In the entries below, find the line with "A: The formation energy E_f is 0.14 eV." and the line with "Task: estimate the r²SCAN"; give again those lines and every line between them, exactly.
┌──
Calculated properties

Formula  Symmetry  Method  Result
InCu2Sr2  C2/c, monoclinic  r2SCAN meta-GGA  Sr 4d partial density of states at the Fermi level per eV per Sr atom 0.63; Cu 3d partial density of states at the Fermi level per eV per Cu atom 0.11; In 5s partial density of states at the Fermi level per eV per In atom 0.029; In 5p partial density of states at the Fermi level per eV per In atom 1.26
Pd5GeP  P4/mmm, tetragonal  r2SCAN meta-GGA  Pd 4d partial density of states at the Fermi level per eV per Pd atom 0.29; Ge 4s partial density of states at the Fermi level per eV per Ge atom 0.053; Ge 4p partial density of states at the Fermi level per eV per Ge atom 0.66; P 3p partial density of states at the Fermi level per eV per P atom 0.30
Ga4Pd4Sr3  I-43m, cubic  r2SCAN meta-GGA  Sr 4d partial density of states at the Fermi level per eV per Sr atom 0.22; Pd 4d partial density of states at the Fermi level per eV per Pd atom 0.11; Ga 4s partial density of states at the Fermi level per eV per Ga atom 0.046; Ga 4p partial density of states at the Fermi level per eV per Ga atom 0.30
Ni2SbTe  Pbcm, orthorhombic  r2SCAN meta-GGA  Ni 3d partial density of states at the Fermi level per eV per Ni atom 0.54; Sb 5s partial density of states at the Fermi level per eV per Sb atom 0.093; Sb 5p partial density of states at the Fermi level per eV per Sb atom 0.37; Te 5s partial density of states at the Fermi level per eV per Te atom 0.058; Te 5p partial density of states at the Fermi level per eV per Te atom 0.34
In3Fe2La12  I4/mmm, tetragonal  r2SCAN meta-GGA  La 5d partial density of states at the Fermi level per eV per La atom 0.93; La 4f partial density of states at the Fermi level per eV per La atom 0.088; Fe 3d partial density of states at the Fermi level per eV per Fe atom 0.47; In 5s partial density of states at the Fermi level per eV per In atom 0.015; In 5p partial density of states at the Fermi level per eV per In atom 0.30
Mn2Pd8As  P4/mmm  r2SCAN meta-GGA  Mn 3d partial density of states at the Fermi level per eV per Mn atom 0.15; Pd 4d partial density of states at the Fermi level per eV per Pd atom 0.25; As 4s partial density of states at the Fermi level per eV per As atom 0.047; As 4p partial density of states at the Fermi level per eV per As atom 0.24
Ga4In3AuBa2  P-4m2, tetragonal  r2SCAN meta-GGA  Ba 5d partial density of states at the Fermi level per eV per Ba atom 0.35; Au 5d partial density of states at the Fermi level per eV per Au atom 0.10; In 5s partial density of states at the Fermi level per eV per In atom 0.021; In 5p partial density of states at the Fermi level per eV per In atom 0.22; Ga 4s partial density of states at the Fermi level per eV per Ga atom 0.059; Ga 4p partial density of states at the Fermi level per eV per Ga atom 0.35
Zr4SnC2Bi  P-6m2, hexagonal  r2SCAN meta-GGA  Zr 4d partial density of states at the Fermi level per eV per Zr atom 0.61; Sn 5s partial density of states at the Fermi level per eV per Sn atom 0.034; Sn 5p partial density of states at the Fermi level per eV per Sn atom 0.31; C 2p partial density of states at the Fermi level per eV per C atom 0.069; Bi 6s partial density of states at the Fermi level per eV per Bi atom 0.031; Bi 6p partial density of states at the Fermi level per eV per Bi atom 0.42
Ag2Ba3P4  C2/m, monoclinic  r2SCAN+rVV10  Ba 5d partial density of states at the Fermi level per eV per Ba atom 0.71; Ag 4d partial density of states at the Fermi level per eV per Ag atom 0.031; P 3p partial density of states at the Fermi level per eV per P atom 0.13
Hf3MnRh2  P4/mmm  r2SCAN meta-GGA  Hf 5d partial density of states at the Fermi level per eV per Hf atom 0.41; Mn 3d partial density of states at the Fermi level per eV per Mn atom 0.23; Rh 4d partial density of states at the Fermi level per eV per Rh atom 0.43
RhMgSi  Pnma, orthorhombic  r2SCAN meta-GGA  Rh 4d partial density of states at the Fermi level per eV per Rh atom 0.41; Si 3p partial density of states at the Fermi level per eV per Si atom 0.45
TcPuB2  Pnma, orthorhombic  r2SCAN meta-GGA  Pu 6d partial density of states at the Fermi level per eV per Pu atom 0.19; Pu 5f partial density of states at the Fermi level per eV per Pu atom 0.90; Tc 4d partial density of states at the Fermi level per eV per Tc atom 0.45; B 2p partial density of states at the Fermi level per eV per B atom 0.091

Computed values

Q: What does PBEsol give for Al5P3As2 [Imm2]?
A: The formation enthalpy is -0.51 eV atom⁻¹.

Experiment gives InAs (F-43m) a volume of 27.79 Å³/atom (diffraction).
Task: estimate the BLYP result for indium monoarsenide.
Answer: mean atomic volume 31.8 Å^3/atom

Q: What does PBE give for Cs2RbSn3I9 [P-3m1] (remark: doubtful: the cell and its end members may not have kept one structure)?
A: The mixing enthalpy with respect to Pm-3m CsSnI3 and Pm-3m RbSnI3 is -0.006 meV atom⁻¹.

Task: estimate the PBEsol result for gallium incorporated on the aluminum sublattice (GaAl) (site 5 of 5) in WMoAl10 [P312] (1 out of 30).
Answer: lattice parameter a 4.881 Å, lattice parameter c 8.815 Å, average nearest-neighbor distance at the 12-coordinate dopant site 2.777 Å and volume change per atom -0.045 %

Q: What does HSE06 give for barium incorporated on the potassium sublattice (BaK) (9-fold site) in K4HgP2 [R-3m] (25% Ba-doped, under +0.8% (0001) epitaxial strain) (remark: doubtful)?
A: The total magnetic moment per cell is 0.481 μB and the largest atomic spin magnetic moment is 0.039 μB.

Task: estimate the PBE result for ScGaO3 [R3c].
Answer: mean atomic volume 11.0 Å^3/atom

Q: What does r²SCAN give for tin incorporated on the aluminum sublattice (SnAl) in CoAgAl2 [P4/mmm] (1 out of 16)?
A: The mean density of states in a window of roughly ±0.4 eV centred on EF is 0.233 states/eV per atom, the spin polarisation near the Fermi level is 11.68 %, the total magnetic moment per cell is 5.353 μB and the largest atomic spin magnetic moment is 0.822 μB.

Q: What does PBEsol give for a (001) film of RbBr (about 10 Å thick)?
A: The electron affinity χ is 1.57 eV.

Task: estimate the HSE06@PBE result for Sb substituting for Se in CdSeO3 [Pnma] (12.5% Sb).
Answer: calculated widest DOS gap near the Fermi level EF 2.397 eV, calculated gap between the highest occupied and lowest unoccupied levels 1.194 eV, total magnetic moment per cell 1 μB and largest atomic spin magnetic moment 0.208 μB

Q: What does PBE give for the (001) surface of BaNi2As2 [C2/m] (7.9 Å film)?
A: The work function Φ is 4.03 eV.

Task: estimate the PET-OMat-S (machine-learned potential) result for PtPdSi2 [Pmc21].
Answer: formation enthalpy -0.60 eV atom⁻¹

Q: What does PBEsol give for SnGe2N4 [P2_1/m] (remark: doubtful)?
A: The direction-averaged hole mass mh (harmonic mean) is 4.958 mₑ.

Task: estimate the SCAN result for the neutral titanium vacancy (VTi) in Heusler TiAlRu2 [Fm-3m] (relative to the pure elements, supercell of 32 atoms) (remark: doubtful: it includes the strain energy of another functional's geometry).
Answer: formation energy E_f 5.05 eV

Q: What does LDA give for a (100)-oriented LaRhGe3 surface [I4mm] (8.8 Å thick film)?
A: The work function Φ is 4.31 eV.

Q: What does MACE-MPA-0 (machine-learned potential) give for a (11-20)-oriented InBAs2 surface [R3m] (3.8 Å thick film)?
A: The surface formation energy is 0.11 J/m^2.

Task: estimate the PBE result for the (100) surface of Ga6P5As [C2] (5.9 Å film).
Answer: surface formation energy 0.78 J/m^2

Task: estimate the PBE result for the (010) surface of monoclinic ZrO2 [P21/c] (10.5 Å film).
Answer: IP 3.65 eV

Task: estimate the PBEsol result for CdHgSTe [P3m1].
Answer: formation enthalpy -0.26 eV atom⁻¹

Q: What does MACE-MPA-0 (machine-learned potential) give for a neutral hydrogen interstitial defect (H_i) in HfAl [P4/mmm] (32-atom cell, Al-rich growth conditions)?
A: The formation energy E_f is 0.14 eV.

Task: estimate the LDA result for phosphorus incorporated on the sulfur sublattice (PS) (next to 3 Mo) in TiMoS4 [P-6m2] (1 out of 16).
Answer: mean density of states in a window of roughly ±0.4 eV centred on EF 0.366 states/eV per atom

Task: estimate the PBE result for a sheet of platinum ditelluride.
Answer: IP 4.77 eV

Task: estimate the r²SCAN result for HfSiC2 [R3m].
Answer: calculated widest DOS gap near the Fermi level EF 1.631 eV and calculated gap between the highest occupied and lowest unoccupied levels 1.631 eV

Q: What does PBEsol give for Ti3Nb [Fm-3m]?
A: The magnetic moment is 0.00 μ_B/atom.

Task: estimate the LDA result for neutral cadmium on the tellurium site (CdTe) (next to 3 Mg and 1 Zn) in MgCdZnTe3 [P3m1] (relative to the pure elements, supercell of 24 atoms) (remark: doubtful: it includes the strain energy of another functional's geometry).
Answer: formation energy E_f 3.80 eV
└──
Answer section:
A: The formation energy E_f is 0.14 eV.

Task: estimate the LDA result for phosphorus incorporated on the sulfur sublattice (PS) (next to 3 Mo) in TiMoS4 [P-6m2] (1 out of 16).
Answer: mean density of states in a window of roughly ±0.4 eV centred on EF 0.366 states/eV per atom

Task: estimate the PBE result for a sheet of platinum ditelluride.
Answer: IP 4.77 eV

Task: estimate the r²SCAN result for HfSiC2 [R3m].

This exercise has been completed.